Problems about official tutorial ‘Translation with a Sequence to Sequence Network and Attention’

plus_real · September 18, 2017, 2:08pm

I am learning attention mechanism through reading official tutorial ‘Translation with a Sequence to Sequence Network and Attention’
but I think there is something wrong about implementation of attention decoder:

we can find that attention weights are calculated by code below：
attn_weights = F.softmax(self.attn(torch.cat((embedded[0], hidden[0]), 1)))

however，the dimention of hidden is (num_layers * num_directions, batch, hidden_size)
while the dimention of embedded is (batch, seq_len, embedding_dim) or (seq_len, batch, embedding_dim)
Obviously seq_len is usually not equal with num_layers * num_directions ， so it is reasonable to concatenate hidden and embedded？

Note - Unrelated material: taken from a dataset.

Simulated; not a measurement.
{"material": "I-42d CuBS₂(110) on R3m MoS₂(0001)", "family": "junctions of semiconductors and insulators", "design": {"substrate": "MoS2 R3m", "film": "CuBS2", "fit": 1}, "method": "One abrupt interface between two stoichiometric slabs in vacuum, at 0 K, with the film strained to the substrate. Indices are on the axes of each space group's standard setting. Each crystal was relaxed beforehand in r²SCAN+rVV10 in VASP. The learned potential PET-MAD ranked its faces and endings, and with D3 chose the arrangement, and but for magnetic metals and some other magnets set the film's thinning and inner displacements and each slab's far face, which DFT holds as they are. r²SCAN+rVV10 in our DFT code (PAW, 480 eV, dipole correction) relaxed up to 6 Å on each side of the interface, and the same atoms of each slab alone, for up to three pairs of endings. The values are those of the pair with the highest work of separation less the cost of its two cuts, which is the potential's less what the bare slabs gain in DFT. Band edges are those of the unstrained bulk crystals in HSE06, plus any spin–orbit shift from r²SCAN in VASP, lined up by the atoms' potentials in each slab's middle, and followed to the interface along any field there.", "check_against_measurements": {"summary": "The valence offsets were compared with published measurements on 103 pairs, whatever face was measured, and the conduction offsets on 40, many of them derived from measured gaps. They were 0.91 and 0.93 eV off (root mean square). Half of the valence offsets were within 0.38 eV, but 19 missed by over 1 eV, and the worst by 3.9 eV. Sorted afterwards, those with a face that is said to be made neutral by a partly filled plane, or with a warning of a field, did no better than predicting no change, and those with a gap of over 6 eV were about 1.2 eV off. The work and the dipole are unchecked. About a fifth of the library was added after this comparison: most of its magnets, ordered alloys and semimetals, every crystal of over 24 atoms, and those with Pr, Nd or a noble gas.", "properties": {"valence offset": {"bar": "missed, with a mean error in a change of 0.92 eV, against a bar of 0.35 and 1.76 for predicting no change", "least_change_taken_as_resolved": "0.95 eV"}, "conduction offset": {"bar": "missed, with a mean error in a change of 0.70 eV, against a bar of 0.35 and 1.42 for predicting no change", "least_change_taken_as_resolved": "0.95 eV"}}}, "known_limit": "Our DFT code often warns that a k-mesh, which is shifted off Γ, lacks the crystal's symmetry. For 107 bulk crystals with that warning, the HSE06 gaps were within 0.1 eV of VASP's. Its effect on the slabs is untested.", "warnings": ["Nothing tests how far the two crystals would react in time, or whether this interface could be grown. Other faces, endings or oxygen contents can give very different values."], "substrate": {"formula": "MoS2", "space_group": "R3m", "lattice_lengths_A": [3.178, 3.178, 18.608], "face": "(0001)", "cells_in_the_ending": 1, "outer_planes_before_relaxing": "S, Mo at 1.6 Å", "on_the_relaxed_bare_face": "each element's outermost atom lies at a depth of 0.0 Å for S and 1.6 Å for Mo", "hse06_gap_eV": 1.41, "r2scan_rvv10_gap_without_spin_orbit_coupling_eV": 1.02, "spin_orbit_coupling_included": true, "bare_ionisation_energy_eV": 5.74, "bare_electron_affinity_eV": 4.33}, "film": {"formula": "CuBS2", "space_group": "I-42d", "lattice_lengths_A": [4.974, 4.974, 9.012], "face": "(110)", "cells_in_the_ending": 1, "outer_planes_before_relaxing": "CuBS, S at 0.4 Å, CuBS at 1.9 Å, S at 2.1 Å", "on_the_relaxed_bare_face": "each element's outermost atom lies at a depth of 0.0 Å for S, 0.9 Å for Cu and 1.0 Å for B", "note": "The lattice lengths are the unstrained crystal's, and the bare levels the strained film's.", "hse06_gap_eV": 2.74, "r2scan_rvv10_gap_without_spin_orbit_coupling_eV": 1.91, "spin_orbit_coupling_included": true, "bare_ionisation_energy_eV": 5.96, "bare_electron_affinity_eV": 3.23}, "fit": "2 cells of CuBS₂(110) on 7 of MoS₂(0001), with [1-11] along [10-10], in 61.2 Å² and 172 atoms; the film is strained by +0.3% and −3.8% in the plane and +1.3% along its normal", "values": {"valence_offset_eV": -0.36, "conduction_offset_eV": 0.96, "work_of_separation_J_per_m2": 0.28, "shortest_distance_across_A": 3.3, "interface_dipole_eV": -0.14, "alignment": "straddling (type I), with the lower conduction edge in MoS₂ and the higher valence edge in MoS₂"}, "standard_errors": {}, "definitions": {"valence_offset_eV": "The film's valence edge less the substrate's.", "conduction_offset_eV": "The film's conduction edge less the substrate's.", "work_of_separation_J_per_m2": "The energy to part the interface into two relaxed slabs, with the film still strained.", "shortest_distance_across_A": "The shortest distance between an atom of the substrate and one of the film.", "interface_dipole_eV": "How far joining raises the film's levels against the substrate's, from where a common vacuum level puts them."}, "search": ["the learned potential PET-MAD, with D3's dispersion, relaxed 32 placings, and has a work of separation of 0.30 J/m² for this one", "MoS₂ ends, before relaxing and in one cell of its face, in S, Mo at 1.6 Å", "CuBS₂ ends, before relaxing and in one cell of its face, in CuBS, S at 0.4 Å, CuBS at 1.9 Å, S at 2.1 Å"], "other_endings": [], "bonding": "shortest distance across 3.30 Å (S–S, the film's atom first); contacts within 1.17 times their covalent radii and 0.7 Å of both atoms' shortest: none", "structure": {"cell_A": [[0.0, 5.504, 0.0], [-11.121, -2.752, 0.0], [0.0, 0.0, 57.6]], "symbols": "S Mo S S Mo S S Mo S S Mo S S Mo S S Mo S S Mo S S Mo S S Mo S S Mo S S Mo S S Mo S S Mo S S Mo S S Mo S S Mo S S Mo S S Mo S S Mo S S Mo S S Mo S S Mo S S Mo S S Mo S S Mo S S Mo S S Mo S S Mo S S Cu B S S Cu B S S Cu B S S Cu B S S Cu B S S Cu B S S Cu B S S Cu B S S Cu B S S Cu B S S Cu B S S Cu B S S Cu B S S Cu B S S Cu B S S Cu B S S Cu B S S Cu B S S Cu B S S Cu B S S Cu B S S Cu B S", "substrate_atoms": 84, "positions_from_the_learned_potential_A": [[-7.95, 0.93, 7.15], [-7.95, 2.76, 8.7], [-7.95, 0.93, 10.26], [-9.53, 0.0, 13.29], [-9.53, 1.83, 14.85], [-9.53, 0.0, 16.4], [-9.53, 1.83, 19.49], [-7.94, 0.92, 21.05], [-9.53, 1.83, 22.6], [-7.92, 0.89, 25.62], [-7.93, 2.73, 27.17], [-7.93, 0.9, 28.74], [-4.77, 0.93, 7.15], [-4.77, 2.76, 8.7], [-4.77, 0.93, 10.26], [-6.36, 0.0, 13.29], [-6.36, 1.83, 14.85], [-6.36, 0.0, 16.4], [-6.36, 1.83, 19.49], [-4.77, 0.92, 21.05], [-6.36, 1.83, 22.6], [-4.75, 0.9, 25.64], [-4.75, 2.73, 27.19], [-4.75, 0.9, 28.76], [-6.36, 3.68, 7.15], [-6.36, 0.01, 8.7], [-6.36, 3.68, 10.26], [-7.94, 2.75, 13.29], [-7.94, -0.92, 14.85], [-7.94, 2.75, 16.4], [-7.94, -0.92, 19.49], [-6.36, 3.67, 21.05], [-7.94, -0.92, 22.6], [-6.33, 3.65, 25.63], [-6.34, -0.02, 27.19], [-6.35, 3.65, 28.73], [-1.59, 0.93, 7.15], [-1.59, 2.76, 8.7], [-1.59, 0.93, 10.26], [-3.18, 0.0, 13.29], [-3.18, 1.83, 14.85], [-3.18, 0.0, 16.4], [-3.18, 1.83, 19.49], [-1.59, 0.92, 21.05], [-3.18, 1.83, 22.6], [-1.58, 0.9, 25.62], [-1.57, 2.74, 27.17], [-1.56, 0.91, 28.73], [-3.18, 3.68, 7.15], [-3.18, 0.01, 8.7], [-3.18, 3.68, 10.26], [-4.77, 2.75, 13.29], [-4.77, -0.92, 14.85], [-4.77, 2.75, 16.4], [-4.77, -0.92, 19.49], [-3.18, 3.67, 21.05], [-4.77, -0.92, 22.6], [-3.16, 3.66, 25.63], [-3.16, -0.01, 27.19], [-3.14, 3.65, 28.74], [-9.53, -1.83, 7.15], [-9.54, 0.01, 8.7], [-9.53, -1.82, 10.26], [-0.0, 0.0, 13.29], [-0.0, 1.83, 14.85], [-11.12, -2.75, 16.4], [-0.0, 1.83, 19.49], [-9.53, -1.83, 21.05], [-11.12, -0.92, 22.6], [-9.51, -1.85, 25.61], [-9.51, -0.02, 27.17], [-9.51, -1.86, 28.72], [-0.0, 3.68, 7.15], [-0.0, 0.01, 8.7], [-0.0, 3.68, 10.26], [-1.59, 2.75, 13.29], [-1.59, 4.59, 14.85], [-1.59, 2.75, 16.4], [-1.59, 4.59, 19.49], [-0.0, 3.67, 21.05], [-1.59, 4.59, 22.6], [-11.1, 0.9, 25.61], [-11.1, 2.74, 27.16], [-11.1, 0.91, 28.72], [-5.1, 3.43, 50.45], [-3.15, 3.98, 49.64], [-5.8, 2.14, 49.46], [-2.1, 0.46, 49.77], [-4.92, 0.91, 48.35], [-5.67, -1.28, 48.38], [-2.97, 1.05, 48.16], [-2.36, 2.84, 47.93], [-2.39, 0.1, 46.56], [-5.74, 1.68, 46.39], [-2.91, 3.78, 46.36], [-4.85, 3.72, 46.2], [-2.06, 3.02, 44.8], [-2.94, 0.99, 44.56], [-5.7, -1.04, 44.6], [-5.16, 0.78, 44.41], [-5.15, 3.53, 43.0], [-2.94, 3.75, 42.85], [-5.7, 1.72, 42.81], [-2.06, 0.27, 42.61], [-4.84, 0.96, 41.24], [-5.72, -1.07, 41.0], [-2.92, 1.03, 41.04], [-2.38, 2.84, 40.85], [-2.37, 0.09, 39.44], [-5.72, 1.68, 39.29], [-2.92, 3.78, 39.25], [-4.84, 3.71, 39.05], [-2.06, 3.02, 37.68], [-2.94, 0.99, 37.44], [-5.7, -1.04, 37.48], [-5.16, 0.78, 37.29], [-5.17, 3.54, 35.85], [-2.94, 3.75, 35.76], [-5.71, 1.72, 35.7], [-2.08, 0.29, 35.49], [-4.86, 0.95, 34.15], [-0.01, 3.0, 33.64], [-2.94, 1.07, 33.91], [-2.33, 2.88, 33.73], [-2.57, 0.14, 32.27], [-5.93, 1.86, 32.44], [-3.33, 3.94, 32.59], [-4.8, 3.59, 31.67], [-10.66, -0.7, 50.45], [-8.71, -0.15, 49.64], [-0.24, 0.76, 49.46], [-7.66, 1.83, 49.77], [-10.48, 2.29, 48.35], [-0.11, 2.85, 48.38], [-8.54, 2.43, 48.16], [-7.92, -1.29, 47.93], [-7.95, 1.47, 46.56], [-0.18, 0.31, 46.39], [-8.47, -0.35, 46.36], [-10.41, -0.4, 46.2], [-7.62, -1.1, 44.8], [-8.5, 2.37, 44.56], [-0.14, 3.09, 44.6], [-10.72, 2.16, 44.41], [-10.71, -0.6, 43.0], [-8.5, -0.38, 42.85], [-0.14, 0.34, 42.81], [-7.62, 1.65, 42.61], [-10.4, 2.34, 41.24], [-0.16, 3.06, 41.0], [-8.48, 2.4, 41.04], [-7.94, -1.28, 40.85], [-7.93, 1.47, 39.44], [-0.16, 0.31, 39.29], [-8.48, -0.35, 39.25], [-10.4, -0.41, 39.05], [-7.62, -1.1, 37.68], [-8.5, 2.37, 37.44], [-0.14, 3.09, 37.48], [-10.72, 2.16, 37.29], [-10.73, -0.59, 35.85], [-8.5, -0.38, 35.76], [-0.15, 0.34, 35.71], [-7.63, 1.66, 35.49], [-10.42, 2.32, 34.16], [-5.57, -1.12, 33.64], [-8.5, 2.45, 33.91], [-7.89, -1.25, 33.73], [-8.13, 1.53, 32.27], [-0.37, 0.48, 32.45], [-8.89, -0.18, 32.58], [-10.37, -0.55, 31.67]], "relaxed_positions_A": [[-7.95, 0.93, 7.15], [-7.95, 2.76, 8.7], [-7.95, 0.93, 10.26], [-9.53, 0.0, 13.29], [-9.53, 1.83, 14.85], [-9.53, 0.0, 16.4], [-9.53, 1.83, 19.49], [-7.94, 0.92, 21.05], [-9.53, 1.83, 22.6], [-7.92, 0.9, 25.63], [-7.93, 2.73, 27.18], [-7.93, 0.9, 28.74], [-4.77, 0.93, 7.15], [-4.77, 2.76, 8.7], [-4.77, 0.93, 10.26], [-6.36, 0.0, 13.29], [-6.36, 1.83, 14.85], [-6.36, 0.0, 16.4], [-6.36, 1.83, 19.49], [-4.77, 0.92, 21.05], [-6.36, 1.83, 22.6], [-4.75, 0.91, 25.65], [-4.75, 2.74, 27.21], [-4.75, 0.9, 28.77], [-6.36, 3.68, 7.15], [-6.36, 0.01, 8.7], [-6.36, 3.68, 10.26], [-7.94, 2.75, 13.29], [-7.94, -0.92, 14.85], [-7.94, 2.75, 16.4], [-7.94, -0.92, 19.49], [-6.36, 3.67, 21.05], [-7.94, -0.92, 22.6], [-6.33, 3.66, 25.64], [-6.34, -0.02, 27.2], [-6.36, 3.65, 28.75], [-1.59, 0.93, 7.15], [-1.59, 2.76, 8.7], [-1.59, 0.93, 10.26], [-3.18, 0.0, 13.29], [-3.18, 1.83, 14.85], [-3.18, 0.0, 16.4], [-3.18, 1.83, 19.49], [-1.59, 0.92, 21.05], [-3.18, 1.83, 22.6], [-1.58, 0.91, 25.63], [-1.57, 2.74, 27.18], [-1.56, 0.91, 28.74], [-3.18, 3.68, 7.15], [-3.18, 0.01, 8.7], [-3.18, 3.68, 10.26], [-4.77, 2.75, 13.29], [-4.77, -0.92, 14.85], [-4.77, 2.75, 16.4], [-4.77, -0.92, 19.49], [-3.18, 3.67, 21.05], [-4.77, -0.92, 22.6], [-3.17, 3.66, 25.65], [-3.16, -0.01, 27.2], [-3.14, 3.66, 28.75], [-9.53, -1.83, 7.15], [-9.54, 0.01, 8.7], [-9.53, -1.82, 10.26], [0.0, 0.0, 13.29], [0.0, 1.83, 14.85], [-11.12, -2.75, 16.4], [0.0, 1.83, 19.49], [-9.53, -1.83, 21.05], [-11.12, -0.92, 22.6], [-9.51, -1.85, 25.62], [-9.52, -0.01, 27.18], [-9.51, -1.86, 28.73], [-0.0, 3.68, 7.15], [-0.0, 0.01, 8.7], [-0.0, 3.68, 10.26], [-1.59, 2.75, 13.29], [-1.59, 4.59, 14.85], [-1.59, 2.75, 16.4], [-1.59, 4.59, 19.49], [0.0, 3.67, 21.05], [-1.59, 4.59, 22.6], [-11.11, 0.9, 25.63], [-11.11, 2.74, 27.17], [-11.11, 0.92, 28.73], [-5.1, 3.43, 50.48], [-3.15, 3.98, 49.66], [-5.81, 2.14, 49.49], [-2.11, 0.46, 49.8], [-4.92, 0.91, 48.38], [-5.68, -1.28, 48.41], [-2.98, 1.05, 48.18], [-2.36, 2.84, 47.95], [-2.4, 0.1, 46.58], [-5.74, 1.68, 46.41], [-2.92, 3.78, 46.38], [-4.85, 3.72, 46.23], [-2.07, 3.02, 44.83], [-2.95, 0.99, 44.58], [-5.7, -1.04, 44.62], [-5.16, 0.78, 44.44], [-5.16, 3.53, 43.02], [-2.94, 3.74, 42.88], [-5.7, 1.72, 42.84], [-2.07, 0.27, 42.64], [-4.85, 0.96, 41.26], [-5.73, -1.07, 41.02], [-2.92, 1.03, 41.06], [-2.38, 2.84, 40.88], [-2.38, 0.09, 39.46], [-5.72, 1.68, 39.32], [-2.92, 3.78, 39.28], [-4.85, 3.71, 39.07], [-2.07, 3.02, 37.7], [-2.95, 0.99, 37.46], [-5.7, -1.04, 37.5], [-5.16, 0.78, 37.31], [-5.17, 3.54, 35.87], [-2.95, 3.75, 35.77], [-5.72, 1.71, 35.72], [-2.09, 0.28, 35.52], [-4.86, 0.95, 34.16], [-0.0, 3.0, 33.62], [-2.93, 1.07, 33.94], [-2.32, 2.88, 33.75], [-2.56, 0.15, 32.3], [-5.92, 1.87, 32.43], [-3.34, 3.95, 32.62], [-4.79, 3.59, 31.65], [-10.66, -0.7, 50.48], [-8.71, -0.15, 49.66], [-0.25, 0.76, 49.49], [-7.67, 1.83, 49.8], [-10.48, 2.29, 48.38], [-0.12, 2.85, 48.41], [-8.54, 2.43, 48.18], [-7.92, -1.29, 47.95], [-7.96, 1.47, 46.58], [-0.18, 0.31, 46.41], [-8.48, -0.35, 46.38], [-10.42, -0.4, 46.23], [-7.63, -1.1, 44.83], [-8.51, 2.37, 44.58], [-0.14, 3.09, 44.62], [-10.72, 2.16, 44.44], [-10.72, -0.6, 43.02], [-8.5, -0.38, 42.88], [-0.14, 0.34, 42.84], [-7.63, 1.65, 42.64], [-10.41, 2.34, 41.26], [-0.17, 3.05, 41.02], [-8.48, 2.4, 41.06], [-7.94, -1.28, 40.88], [-7.94, 1.47, 39.46], [-0.16, 0.31, 39.32], [-8.48, -0.35, 39.28], [-10.41, -0.41, 39.07], [-7.63, -1.1, 37.7], [-8.51, 2.37, 37.46], [-0.14, 3.09, 37.5], [-10.72, 2.16, 37.31], [-10.73, -0.59, 35.87], [-8.51, -0.38, 35.78], [-0.16, 0.33, 35.72], [-7.64, 1.66, 35.52], [-10.42, 2.33, 34.17], [-5.56, -1.13, 33.63], [-8.49, 2.45, 33.94], [-7.88, -1.25, 33.76], [-8.13, 1.53, 32.3], [-0.35, 0.48, 32.44], [-8.9, -0.18, 32.61], [-10.35, -0.55, 31.65]], "largest_force_eV_per_A": 0.023}, "run_times": ["structure search with the learned potential PET-MAD and D3 (172 atoms): 272 s on 16 vCPUs (AMD EPYC).", "r²SCAN+rVV10 potentials and edges of a bulk crystal in our DFT code, 2 runs (3 to 8 atoms): 5 to 9 s each on 16 vCPUs (AMD EPYC).", "HSE06 band edges of a bulk crystal in our DFT code, 2 runs (3 to 8 atoms): 9 to 17 s each on 16 vCPUs (AMD EPYC).", "r²SCAN+rVV10 relaxation of a slab in our DFT code, 3 runs (84 to 172 atoms): 43 to 375 s each on 16 vCPUs (Intel Xeon).", "r²SCAN+rVV10 single point of a slab in our DFT code, 3 runs (84 to 172 atoms): 44 to 183 s each on 16 vCPUs (Intel Xeon)."]}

I am a beginner of NLP and hope that someone who understand the tutorial can explain the reason why they concatenate hidden and embedded, Thank you!

siddharth_sharma · November 7, 2019, 10:19pm

I am late but for other beginners like myself I’ll try to answer this.
Let’s see each component individually:

Embedding matrix: The dimension of embedded is (seq_len, batch, embedding_dim). Important thing to note in this tutorial is that we are passing input one at a time to network i.e input will be “he” then “is” then “painting” so on rather than “he is painting” in one go. This means seq_len will always be 1. So embedded will be of shape (1, batch, embedding_dim) and hence embedded[0] will be of shape (batch, embedding_dim).
Hidden weights: the dimension of hidden is (num_layers * num_directions, batch, hidden_size). For this tutorial num_layers=1 and num_directions=1 so the dimension becomes (1 * 1, batch, hidden_size). So hidden[0] becomes (batch, hidden_size)

From above to if we concatenate embedded[0] (batch, embedding_dim) and hidden[0] (batch, hidden_size) along dim=1 we safely get tensor of size (batch, hidden_size + embedding_dim) for each time step of the input.

Hopefully it Helps!